There's a bewildering array of cars out there; you've got all sorts of engines, gearboxes, makes, models and ages of car to choose from.
Working out which will work best for you can be a daunting task, but if you tackle it methodically you should be able to narrow things down fairly quickly. With a limited budget and high insurance costs, you'll be very restricted with what cars you can afford to buy and run.
The chances are you'll have to buy a city car or supermini, so you'll end up with a small hatchback of some kind.
The important thing is to go into the buying process with a level head
The important thing is to go into the buying process with a level head; you can't let your heart drown out your head, as you’ll probably only regret it.
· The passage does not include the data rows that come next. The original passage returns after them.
Task: estimate the ML-r2SCAN result for Zn₂Au₂MgBa in P3̄m1, No. 164.
Answer: average speed of sound 1.86 km/s

Q: What does ML-r2SCAN give for Ir₅Sm₃O₁₂ in I4̄3m, No. 217?
A: The average speed of sound is 2.88 km/s.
Estimates, from a fitted model

Columns: ML-estimated band gap [eV]; ML-estimated formation enthalpy [eV/at.]; ML-estimated melting point [K]; ML-estimated highest phonon frequency [cm-1]
K2Cd2.95Be0.05Te4 (potassium cadmium beryllium telluride): 2.24 -0.76 1026 234
Ag5HgSb2CS8: 1.87 -0.17 781 718
TiV2O7 (titanium vanadium oxide): 2.35 -2.61 1414 1009
Zr0.9B0.1S2: 1.87 -1.67 1530 515
BaSc0.8B0.2O2.62: 4.78 -3.49 1947 991
SrSe0.9S0.1O4: 4.94 -1.99 1272 988
Cs3PrCl5.8Br0.2: 6.21 -2.45 1070 250
Hg2CdTe3 (mercury cadmium telluride): 0.24 -0.27 986 155
LiP2 (lithium phosphide) [P21/c]: 1.81 -0.48 980 539
Li2Zn3Ge4O12 [Pnma]: 4.64 -2.02 1407 869
ordered Al0.5Ga0.5Sb: 1.20 -0.25 1034 327
Cu2Zn0.35Cd0.65SnS4: 1.38 -0.54 1212 356
CsSm2Ag3Se5 (cesium samarium silver selenide): 1.72 -1.27 1309 203
ZrWS5: 1.42 -0.98 1233 496
SrSnN2 (strontium tin nitride) [P21/c]: 1.79 -0.56 1688 643
HgRh2Se4 (mercury rhodium selenide): 0.69 -0.44 1304 259
O7P0.02V1.98Yb2: 1.55 -3.12 2125 744
KNb0.1Ta0.9O3 (potassium niobium tantalum oxide): 3.44 -2.93 2010 643
Si0.4Sn0.6O2 [P3121]: 4.76 -2.34 1594 1035
K5NaCoSn3S10: 2.08 -1.03 952 391
Cs0.8Ti0.2SbTeO6: 3.05 -1.66 1385 895
La2NiPS6: 1.64 -1.51 1481 524
Cu2ZnSnS1.6O2.4: 1.36 -1.02 1256 589
CsAl0.62W1.38O6 (cesium aluminum tungsten oxide): 4.09 -2.48 1371 1031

Start by creating a shortlist of suitable contenders; cars which are highly rated by their owners and the press, because they're reliable, cheap to run, practical and fun to drive.
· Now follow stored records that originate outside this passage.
Approximate values from a learned model for real and hypothetical materials

With ML-r2SCAN+rVV10, we obtain for the nickel monoaluminide (110)/1L-h-BN junction a unrelaxed work of separation of 0.30 J/m².
Calculations on the magnesium(0001)/1L-Sb2Te3 junction with ML-r2SCAN+rVV10 yield a unrelaxed work of separation of 0.75 J/m².
With ML-r2SCAN+rVV10, we obtain for the cobalt(0001)/1L-ZrS2 junction a unrelaxed work of separation of 1.44 J/m².
Calculations on the cadmium(10-10)/1L-SnS2 junction with ML-r2SCAN+rVV10 yield a unrelaxed work of separation of 0.50 J/m².
With ML-r2SCAN+rVV10, we obtain for monolayer WSi2N4 on HfN(100) a unrelaxed work of separation of 0.70 J/m².
With ML-r2SCAN+rVV10, we obtain for monolayer PtTe2 on Pt(100) a unrelaxed work of separation of 2.09 J/m².
Calculations on monolayer PbI2 on Re(0001) with ML-r2SCAN+rVV10 yield a unrelaxed work of separation of 0.68 J/m².
With ML-r2SCAN+rVV10, we obtain for the zirconium nitride (100)/1L-MoSi2N4 junction a unrelaxed work of separation of 0.74 J/m².
Calculations on monolayer PtSe2 on Au(111) with ML-r2SCAN+rVV10 yield a unrelaxed work of separation of 0.80 J/m².
Calculations on the nickel monoaluminide (110)/1L-SnSe2 junction with ML-r2SCAN+rVV10 yield a unrelaxed work of separation of 4.49 J/m².
With ML-r2SCAN+rVV10, we obtain for the niobium disulfide/1L-HfSe2 junction a unrelaxed work of separation of 0.27 J/m².
Calculations on the titanium disulfide/1L-GaSe junction with ML-r2SCAN+rVV10 yield a unrelaxed work of separation of 0.25 J/m².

You can get a head start on this by reading our used car reviews section, along with our new car reviews if the car is still in production. And don't forget to check out our page on researching a new car purchase - much of the advice also applies to buying a used car.
Once you've got a shortlist together, start looking at what's available. It may be that the perfect Ford Fiesta is available this week, but in two weeks' time the ideal Volkswagen Polo will be on the market. So what you end up buying will be dictated by what's on the market at the time.
You also need to think about the following:
- The older the car, and higher the mileage, the more maintenance it’ll need. Parts wear out, so don’t expect the car to just keep working without regular servicing.
- Which makes more sense; petrol or diesel? For guidance on this, check out our separate page on the subject.
- Establish what the insurance costs will be. The only way to do this is to get a quote on the car you're thinking of buying; it's no good trying to guess, based on the car's value and your postcode.
- Also research the likely servicing costs; most cars have a fixed servicing schedule, and fixed-price servicing has become the norm, which should enable you to work out what you're likely to pay in maintenance costs.
- Do you want an automatic or manual gearbox? Self-shifting gears can be a real bonus with today’s traffic levels, but cars with an automatic gearbox use more fuel, and the majority of used small cars come with a manual gearbox.
- Don’t be put off by an ex-company car, even if it has a high mileage. Not only should it have been cared for mechanically (you can check the bodywork and interior easily enough) but most of the miles it will have been running hot. There’s nothing worse than a low-mileage car which has been run almost exclusively cold – it’s a surefire way of wrecking an engine.